Look through the data and write out every line with the word "cell" in it.
══ Material for this task
Relaxed structures: PbSnSSe

Biaxial strain was applied to PbSnSSe in the (0001) plane. Positive strain is tensile. The atoms and the rest of the lattice relaxed, so that the only stress is the imposed one.

PbSnSSe (R3m), -1.6% biaxial strain in the (0001) plane, relaxed in PBEsol (Quantum ESPRESSO):
{"group": "R3m", "cell": {"a": 4.12, "c": 20.868}, "sites": [["Pb", "3a", 0, 0, 0.5032], ["S", "3a", 0, 0, 0.2531], ["Se", "3a", 0, 0, 0.7471], ["Sn", "3a", 0, 0, 0.9966]]}

PbSnSSe (R3m), -0.8% biaxial strain in the (0001) plane, relaxed in PBEsol (Quantum ESPRESSO):
{"group": "R3m", "cell": {"a": 4.154, "c": 20.69}, "sites": [["Pb", "3a", 0, 0, 0.4968], ["S", "3a", 0, 0, 0.7469], ["Se", "3a", 0, 0, 0.2528], ["Sn", "3a", 0, 0, 0.0035]]}

PbSnSSe (R3m), +0.8% biaxial strain in the (0001) plane, relaxed in PBEsol (Quantum ESPRESSO):
{"group": "R3m", "cell": {"a": 4.221, "c": 20.334}, "sites": [["Pb", "3a", 0, 0, 0.4966], ["S", "3a", 0, 0, 0.747], ["Se", "3a", 0, 0, 0.2528], ["Sn", "3a", 0, 0, 0.0035]]}

PbSnSSe (R3m), +1.6% biaxial strain in the (0001) plane, relaxed in PBEsol (Quantum ESPRESSO):
{"group": "R3m", "cell": {"a": 4.254, "c": 20.154}, "sites": [["Pb", "3a", 0, 0, 0.5034], ["S", "3a", 0, 0, 0.2529], ["Se", "3a", 0, 0, 0.7472], ["Sn", "3a", 0, 0, 0.9964]]}

PbSnSSe (R3m), +1.6% biaxial strain in the (0001) plane, other dimensions held, relaxed in PBEsol (Quantum ESPRESSO):
{"group": "R3m", "cell": {"a": 4.254, "c": 20.513}, "sites": [["Pb", "3a", 0, 0, 0.5034], ["S", "3a", 0, 0, 0.2528], ["Se", "3a", 0, 0, 0.7473], ["Sn", "3a", 0, 0, 0.9966]]}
════
### Exercise output
{"group": "R3m", "cell": {"a": 4.12, "c": 20.868}, "sites": [["Pb", "3a", 0, 0, 0.5032], ["S", "3a", 0, 0, 0.2531], ["Se", "3a", 0, 0, 0.7471], ["Sn", "3a", 0, 0, 0.9966]]}
{"group": "R3m", "cell": {"a": 4.154, "c": 20.69}, "sites": [["Pb", "3a", 0, 0, 0.4968], ["S", "3a", 0, 0, 0.7469], ["Se", "3a", 0, 0, 0.2528], ["Sn", "3a", 0, 0, 0.0035]]}
{"group": "R3m", "cell": {"a": 4.221, "c": 20.334}, "sites": [["Pb", "3a", 0, 0, 0.4966], ["S", "3a", 0, 0, 0.747], ["Se", "3a", 0, 0, 0.2528], ["Sn", "3a", 0, 0, 0.0035]]}
{"group": "R3m", "cell": {"a": 4.254, "c": 20.154}, "sites": [["Pb", "3a", 0, 0, 0.5034], ["S", "3a", 0, 0, 0.2529], ["Se", "3a", 0, 0, 0.7472], ["Sn", "3a", 0, 0, 0.9964]]}
{"group": "R3m", "cell": {"a": 4.254, "c": 20.513}, "sites": [["Pb", "3a", 0, 0, 0.5034], ["S", "3a", 0, 0, 0.2528], ["Se", "3a", 0, 0, 0.7473], ["Sn", "3a", 0, 0, 0.9966]]}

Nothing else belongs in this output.